How many small investors do you know that are privy to the institutionalized business interests of the Fortune 500, much less privy to the interests that prevail within that alliance of 35? Small investors will perennially be subject to whims of large, institutionalized interests. Is there enough congressional will power to protect the average American Joe and Joan?

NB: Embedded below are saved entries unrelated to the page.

Ca 5.443 11.115 2.008
P -0.726 11.177 1.951
P -0.937 6.743 2.138
P 7.653 9.05 2.164
Ca 1.82 2.401 2.946
Ca 1.753 6.73 3.097
Ca 1.86 11.149 3.122
Ca -0.967 4.42 3.707
Ca -0.995 13.36 3.683
Ca -3.651 6.752 3.802
Ca -0.953 9.057 3.771
Ca 4.429 4.464 4.046
Ca 4.49 8.743 4.15
P 1.634 4.391 5.168
P 1.656 8.925 5.218
P 5.462 6.596 5.615
P -3.242 8.924 5.613
Ca 2.599 6.661 6.677
Ca -0.471 8.915 7.202
Ca 5.319 4.466 7.639
Ca 1.478 6.697 10.415

One interstitial Ca atom (Ca73P48, charge +2), relaxed in r2SCAN:
121
Lattice="1.6053 8.9229 -10.6863 1.6053 -8.9229 -10.6863 -17.1269 0 0.0096" pbc="T T T"
Ca -8.378 -0.018 -21.056
P -10.998 -0.001 -19.863
P -6.144 -0.142 -19.499
Ca -12.188 -2.226 -18.282
Ca -3.559 -0.059 -18.341
Ca -12.187 2.249 -18.296
Ca -6.416 1.914 -17.833
Ca -6.387 -2.29 -17.749
Ca 2.18 0.026 -17.74
Ca -0.866 -2.236 -17.427
Ca -0.918 2.265 -17.406
Ca -9.561 -0.006 -17.3
P -3.747 -2.229 -16.225
P -12.285 0.027 -16.169
P -3.899 2.288 -16.23
P 0.012 -4.462 -15.87
P -0.023 0.026 -15.88
P -8.56 -2.23 -15.824
P -8.408 2.285 -15.817
P -0.023 4.461 -15.844
Ca -2.736 -4.459 -14.742
Ca -2.749 -0.004 -14.75
Ca -11.442 -2.233 -14.621
Ca -11.387 2.266 -14.646
Ca -2.852 4.464 -14.618
Ca -14.503 -4.461 -14.31
Ca -5.918 -2.289 -14.301
Ca -14.49 0.027 -14.308
Ca -14.473 4.461 -14.31
Ca -5.889 1.917 -14.213
Ca -0.119 -2.227 -13.766
Ca -0.117 2.247 -13.753
Ca -8.753 -4.46 -13.718
Ca -8.745 -0.058 -13.707
Ca -8.692 4.462 -13.653
P -5.899 4.464 -13.029
P -14.631 -6.707 -12.675
P -14.631 -2.215 -12.676
P -6.183 -4.46 -12.561
P -6.16 -0.142 -12.551
P -14.646 2.242 -12.644
P -14.646 6.682 -12.646
P -1.285 -4.461 -12.175
P -1.309 -0.002 -12.187
P -1.292 4.461 -12.155
P -9.875 -6.681 -12.092
P -9.875 -2.24 -12.091
P -9.847 2.248 -12.135
P -9.845 6.678 -12.132
Ca -3.919 -4.461 -11.031
Ca -3.927 -0.021 -10.992
Ca -12.507 2.234 -10.952
Ca -3.944 4.462 -11.033
Ca -12.506 6.691 -10.953
Ca -12.513 -6.694 -10.946
Ca -12.513 -2.226 -10.946
Ca -6.962 -6.698 -10.682
Ca -15.517 -4.461 -10.689
Ca -6.962 -2.223 -10.682
Ca -15.519 0.001 -10.676
Ca -6.949 2.225 -10.681
Ca -15.52 4.462 -10.663
Ca -6.948 6.698 -10.681
Ca -1.405 -6.689 -10.409
Ca -1.405 -2.233 -10.41
Ca -9.984 0.023 -10.371
Ca -1.398 2.228 -10.416
Ca -1.399 6.695 -10.416
Ca -9.967 -4.461 -10.33
Ca -9.991 4.462 -10.332
P -4.037 2.242 -9.272
P -4.037 6.682 -9.271
P -4.065 -6.676 -9.23
P -12.619 -4.46 -9.208
P -4.064 -2.246 -9.228
P -12.602 0.004 -9.176
P -12.626 4.463 -9.188
P -7.751 0.143 -8.813
P -7.727 4.461 -8.802
P 0.735 -6.68 -8.717
P 0.735 -2.241 -8.719
P 0.72 2.216 -8.687
P 0.72 6.709 -8.688
P -8.012 -4.463 -8.334
Ca -5.219 -4.461 -7.711
Ca -5.166 0.059 -7.655
Ca -13.795 -2.245 -7.61
Ca -13.792 2.228 -7.597
Ca -5.159 4.461 -7.644
Ca -8.025 -1.915 -7.15
Ca 0.563 -4.459 -7.053
Ca 0.578 -0.026 -7.054
Ca -7.994 2.29 -7.062
Ca 0.591 4.463 -7.053
Ca -11.057 -4.463 -6.745
Ca -2.525 -2.265 -6.717
Ca -2.472 2.235 -6.741
Ca -11.164 0.006 -6.613
Ca -11.176 4.46 -6.621
P -13.888 -4.46 -5.519
P -5.505 -2.285 -5.546
P -13.889 -0.025 -5.483
P -5.352 2.232 -5.538
P -13.925 4.463 -5.493
Ca -7.756 -4.461 -5.339
P -1.627 -0.025 -5.194
P -10.013 -2.287 -5.133
P -10.166 2.23 -5.137
Ca -4.353 0.007 -4.062
Ca -12.993 -2.263 -3.956
Ca -13.047 2.236 -3.935
Ca -16.092 -0.025 -3.623
Ca -7.525 2.292 -3.615
Ca -7.497 -1.914 -3.531
Ca -1.725 -2.247 -3.067
Ca -1.724 2.227 -3.08
Ca -10.352 0.06 -3.021
P -7.765 0.144 -1.866
P -2.913 0.003 -1.499
Ca -5.532 0.02 -0.306
Ca -17.125 0.001 0.01

One Ca vacancy (Ca71P48, charge -2), relaxed in r2SCAN:
119
Lattice="1.6053 8.9229 -10.6863 1.6053 -8.9229 -10.6863 -17.1269 0 0.0096" pbc="T T T"
Ca 3.183 0.01 -21.211
Ca -8.352 0.001 -21.07
P -10.992 -0.003 -19.931
P -6.131 -0.003 -19.465
Ca -12.201 -2.166 -18.262
Ca -3.524 -0.014 -18.291
Ca -12.177 2.181 -18.262
Ca -6.373 -2.216 -17.77
Ca -6.344 2.22 -17.778
Ca -0.809 -2.246 -17.502
Ca -0.881 2.253 -17.47
Ca -9.491 0.01 -17.321
Ca 2.235 0.017 -17.255
P -3.792 -2.246 -16.257
P -12.149 0.009 -16.262
P -3.759 2.26 -16.26
P -0.278 0.003 -15.968
P 0.014 -4.467 -15.864
P -8.448 2.227 -15.855
P 0.013 4.475 -15.865
P -8.494 -2.221 -15.843
Ca -2.742 -4.392 -14.727
Ca -2.837 0 -14.738
Ca -2.736 4.413 -14.723
Ca -11.864 -2.108 -14.466
Ca -11.943 2.105 -14.434
Ca -14.533 -4.539 -14.272
Ca -5.941 -2.213 -14.343
Ca -5.918 2.226 -14.348
Ca -14.547 4.57 -14.273
Ca 0.065 -2.067 -13.857
Ca 0.055 2.073 -13.853
Ca -8.774 -4.36 -13.765
Ca -8.788 0.015 -13.811
Ca -8.773 4.347 -13.771
P -6.14 -4.429 -12.652
P -14.518 -2.287 -12.688
P -6.13 0.008 -12.653
P -14.52 2.305 -12.696
P -6.138 4.437 -12.65
P -14.723 -6.731 -12.58
P -14.752 6.744 -12.555
P -1.269 -4.444 -12.177
P -1.263 0.003 -12.188
P -1.265 4.446 -12.178
P -9.863 6.694 -12.155
P -9.862 -6.687 -12.146
P -9.917 -2.219 -12.126
P -9.936 2.223 -12.131
Ca -12.513 -6.696 -10.969
Ca -3.93 -4.437 -11.027
Ca -3.925 0.006 -11.022
Ca -3.926 4.444 -11.028
Ca -12.513 6.701 -10.983
Ca -12.509 -2.255 -10.879
Ca -15.413 -0.002 -10.886
Ca -12.521 2.264 -10.867
Ca -6.931 -6.678 -10.705
Ca -15.509 -4.438 -10.691
Ca -6.98 -2.214 -10.709
Ca -6.967 2.227 -10.705
Ca -15.507 4.435 -10.693
Ca -6.93 6.679 -10.707
Ca -1.381 -6.674 -10.388
Ca -9.97 -4.464 -10.372
Ca -1.36 -2.217 -10.441
Ca -9.981 0.004 -10.388
Ca -1.363 2.22 -10.437
Ca -9.975 4.474 -10.383
Ca -1.375 6.685 -10.409
P -4.049 -6.665 -9.277
P -4.037 6.671 -9.281
P -12.602 -4.499 -9.159
P -4.011 -2.211 -9.246
P -12.601 0.002 -9.16
P -4.015 2.225 -9.244
P -12.613 4.515 -9.16
P -7.786 -4.448 -8.741
P 0.769 -2.241 -8.719
P -7.831 0.008 -8.684
P 0.78 2.243 -8.732
P -7.797 4.462 -8.742
P 0.664 -6.768 -8.551
P 0.617 6.787 -8.515
Ca -5.192 -4.448 -7.645
Ca -13.769 -2.243 -7.569
Ca -5.203 0.006 -7.636
Ca -13.766 2.245 -7.567
Ca -5.2 4.488 -7.641
Ca -7.998 -2.248 -7.062
Ca 0.593 0.005 -7.092
Ca -7.999 2.264 -7.061
Ca 0.603 -4.461 -7.033
Ca 0.611 4.454 -7.029
Ca -2.503 -2.222 -6.712
Ca -11.082 0.003 -6.678
Ca -2.531 2.235 -6.698
Ca -11.134 -4.528 -6.621
Ca -11.149 4.527 -6.614
P -13.937 -4.469 -5.453
P -5.341 -2.242 -5.532
P -13.927 -0.002 -5.486
P -5.344 2.259 -5.536
P -13.932 4.466 -5.456
P -10.18 -2.244 -5.167
P -1.598 0.006 -5.172
P -10.181 2.248 -5.162
Ca -12.945 -2.234 -3.993
Ca -4.498 0.012 -3.99
Ca -12.967 2.229 -3.977
Ca -7.543 -2.293 -3.65
Ca -7.54 2.3 -3.652
Ca -16.114 -0.001 -3.58
Ca -1.794 -2.193 -3.064
Ca -10.285 0.007 -3.07
Ca -1.782 2.213 -3.063
P -7.646 0.004 -2.066
P -2.948 0.011 -1.471
Ca -5.557 0.005 -0.3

Time is not on your side if you are forced to enter or leave the market on a low note, because you can, even after many years of an overall rising market, still lose it all. Just ask a Chilean or a British retiree that opted for the private fund choice offered to them decades ago, but who is now being forced into poverty-level circumstances, clamoring to return to their country’s traditional publicly-financed fund. The British and Chilean fiascos aren’t merely about fund managers lining up to perennially lobby government for fees that hijacked their proceeds to the tune of up to 30 percent of the principal. It was also about poor investment choices, or choices that appeared to be good ideas at the time, but have now deteriorated, in the hands of alleged “free” market forces that emerged in shrinking economies.
Try this: write “MY SOCIAL SECURITY CHOICE” (all capital letters) on a sheet of paper. Hold it up to a mirror and then turn it around. Watch what happens to the word “choice” (with apologies to Tom Robbins).
Remember that it will take a lot more than mirrors to turn our nation’s Social Security choice around, once it is error bound.